Claire Lyons said: “We have to look after mental health, too, because it can be very stressful at times. And getting out as a team is really good, because sometimes you get so buried in your work.”
Deadly Choices Ambassador and rugby league legend Steve Renouf remembers the first Governor’s wellbeing walk and has been to nearly every one since.
“I just think it’s so great that she’s opened up the grounds here, everyone’s invited. It shows what sort of person she is,” he said.
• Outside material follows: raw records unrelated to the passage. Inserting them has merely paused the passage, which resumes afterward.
Computed values

DFT (PBEsol) run on W4Cr9 in R-3m finished: elastic modulus C33 = 474.5 GPa, elastic modulus C44 = 95.81 GPa, ν (Hill average) = 0.350, longitudinal wave speed cL in a polycrystal = 5.923 km/s, transverse elastic wave velocity in the polycrystal = 2.847 km/s, θD from the mean sound velocity = 408.6 K
DFT (PBEsol) run on NiPd3 intermetallic in P4/nmm, no. 129 (remark: doubtful: the differences between the cells may be largely numerical noise or rounding) finished: magnetocrystalline anisotropy energy (MAE, easy axis positive) = 0.006 meV/atom, magneto-crystalline anisotropy energy (MAE) per volume (positive values favour an easy axis) = 0.065 MJ/m³
optPBE-vdW run on Nb2CoIrNi8 intermetallic in P-4m2, no. 115, [100] axis strained by +1.6%, remaining dimensions unchanged finished: theoretical electronic band gap = 0.00 eV
DFT (r2SCAN) run on Re3Fe intermetallic in P63/mmc, no. 194, with the lattice vectors of Mn3Fe finished: near-Fermi-level density of states (DOS, window half-width ≈ 0.2 eV) = 0.701 states/eV per atom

First-principles data

We ran DFT (PBE) on Fe3CoPd4Ni4 in Pmm2 and found that its magnetic moment is 1.2 μB/atom.

We ran DFT (PBE) on Li2TaNbO6 in P4/m (at 4 GPa) and found that its computed band gap is 2.0 eV.

We ran PET-OMat-S (machine-learned potential) on Au₃Cu₃Sn₂ in #38 (-1.5% uniaxial strain along [010]) and found that its volume is 17 Å³/atom.

We ran DFT (PBEsol) on MnTe in #225 and found that its volume is 22 Å³/atom. As measured, MnTe (P63/mmc) has a volume of 25.70 Å³/atom (300 K, diffraction).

“And their belief and what they do is exactly what we’ve been doing with Deadly Choices, and that’s about our community, healthy food healthy lives, being active. And that’s why we’re such a great match with Health and Wellbeing Queensland. Across the state we deliver the same message.”
Health and Wellbeing Queensland Executive Director Gemma Hodgetts was joined by Charlie Cush, CEO of the Brisbane Festival. The Governor is Patron of both organisations.
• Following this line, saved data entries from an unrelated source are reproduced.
Calculated properties

Formula	Space group	Functional	Result
LiNiO2 (lithium nickel oxide)	Pmmn, No. 59	r²SCAN+U	frequency of the lowest-lying optic mode at the zone centre 205 cm-1
NiNb2O6 (nickel niobate)	P4_2/mnm, No. 136	r²SCAN+U	frequency of the lowest-lying optic mode at the zone centre -101 cm-1
K3SbSeS3	R3c	r²SCAN+rVV10	frequency of the lowest-lying optic mode at the zone centre 29 cm-1; maximum phonon frequency ω_max at Γ (with NAC) 382 cm-1; average frequency of the IR-active modes 98 cm-1
NiTa2O6 (nickel tantalate)	Pbcn, No. 60	r²SCAN+U	frequency of the lowest-lying optic mode at the zone centre 28 cm-1
Ba1 S4 Sn1 Zn1	Ama2, No. 40	r²SCAN+rVV10	frequency of the lowest-lying optic mode at the zone centre 48 cm-1; maximum phonon frequency ω_max at Γ (with NAC) 400 cm-1; average frequency of the IR-active modes 147 cm-1
Na6Cu3Ti2GeO12	C2/m	r²SCAN	frequency of the lowest-lying optic mode at the zone centre 121 cm-1
Ge3SiS8	Cc	r²SCAN+rVV10	frequency of the lowest-lying optic mode at the zone centre 33 cm-1; maximum phonon frequency ω_max at Γ (with NAC) 553 cm-1; largest principal static dielectric constant 6.9
Nb2 O4 V1	Pnnm, No. 58	r²SCAN+U	frequency of the lowest-lying optic mode at the zone centre 87 cm-1
Cu3 Na6 O12 Sn1 Ti2	C2/m, No. 12	r²SCAN	frequency of the lowest-lying optic mode at the zone centre 119 cm-1
Na1 P1 Sr1	P-62m, No. 189	r²SCAN+rVV10	frequency of the lowest-lying optic mode at the zone centre 93 cm-1; maximum phonon frequency ω_max at Γ (with NAC) 290 cm-1; average frequency of the IR-active modes 168 cm-1
GeS2 (germanium disulfide)	P4_2/nmc, No. 137	r²SCAN+rVV10	frequency of the lowest-lying optic mode at the zone centre 41 cm-1; maximum phonon frequency ω_max at Γ (with NAC) 464 cm-1; largest principal static dielectric constant 10.2
As2 In8 Se9	P3, No. 143	r²SCAN+rVV10	frequency of the lowest-lying optic mode at the zone centre 8 cm-1; maximum phonon frequency ω_max at Γ (with NAC) 260 cm-1; largest principal static dielectric constant 10.7
gamma-manganese sulfide	-	r²SCAN+rVV10	frequency of the lowest-lying optic mode at the zone centre 60 cm-1
pyrochlore gadolinium hafnate	-	r²SCAN	frequency of the lowest-lying optic mode at the zone centre 35 cm-1
Ba1 F5 Sb1	P4/nmm, No. 129	r²SCAN+rVV10	frequency of the lowest-lying optic mode at the zone centre 83 cm-1; maximum phonon frequency ω_max at Γ (with NAC) 507 cm-1; out-of-plane static relative permittivity εr 5.77
Ba1 Mn4 O12 Sr3	P-3m1, No. 164	r²SCAN+U	frequency of the lowest-lying optic mode at the zone centre -17 cm-1
Bi1 Co1 O5 P1	P2_1/c, No. 14	r²SCAN+U	frequency of the lowest-lying optic mode at the zone centre 47 cm-1
Al2CrV3O12	C2/m	r²SCAN+U	frequency of the lowest-lying optic mode at the zone centre 121 cm-1
Zr3SeS5	Pnma	r²SCAN+rVV10	frequency of the lowest-lying optic mode at the zone centre 14 cm-1; maximum phonon frequency ω_max at Γ (with NAC) 405 cm-1; static birefringence 3.58; lowest polar transverse optical phonon frequency ωTO 96 cm-1
B3 Lu1 O6	Cc, No. 9	r²SCAN	frequency of the lowest-lying optic mode at the zone centre 65 cm-1
Ge4 La1 O12 Sr3	Im-3m, No. 229	r²SCAN+rVV10	frequency of the lowest-lying optic mode at the zone centre 107 cm-1; maximum phonon frequency ω_max at the Gamma point (no NAC) 581 cm-1
As9 P2 Rb3	Pbcn, No. 60	r²SCAN+rVV10	frequency of the lowest-lying optic mode at the zone centre 13 cm-1; maximum phonon frequency ω_max at Γ (with NAC) 324 cm-1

Ms Hodgetts said promoting health and wellbeing in the arts was part of her agency’s remit.
“We’re trying to help the arts in lots of ways, but when the public purse gets tighter quantifying the impact of that on health and wellbeing in the arts, and being able to measure that, is one way we’d like to help,” she said.
Mr Cush said Brisbane Festival contributed to community wellbeing via its many community arts programs in recent years, including notably a recent program called Night Walks With Teenagers.
“We’ve worked with a whole range of young people who have experienced homelessness. They’ve come through a program working with arts workers. They’ll meet in King George Square and go on a two-hour walking tour around the city.
The aim is “active and healthy outcomes” for all participants, he said.
Health and Wellbeing Queensland chair Steve Ryan said the walks had become integral to Her Excellency’s role as Patron.
“We are kicking goals and the Governor has been very supportive,” he said.
“Opening up the grounds of Government House for more Queenslanders to experience it is also something Health and Wellbeing Queensland is very proud to support.
“As a team our aim is to improve the health and wellbeing of all Queenslanders, and walking is one of the easiest ways to achieve this. It not only boosts your physical and mental health, it’s also a great way to start the day and stay connected with others in the community.”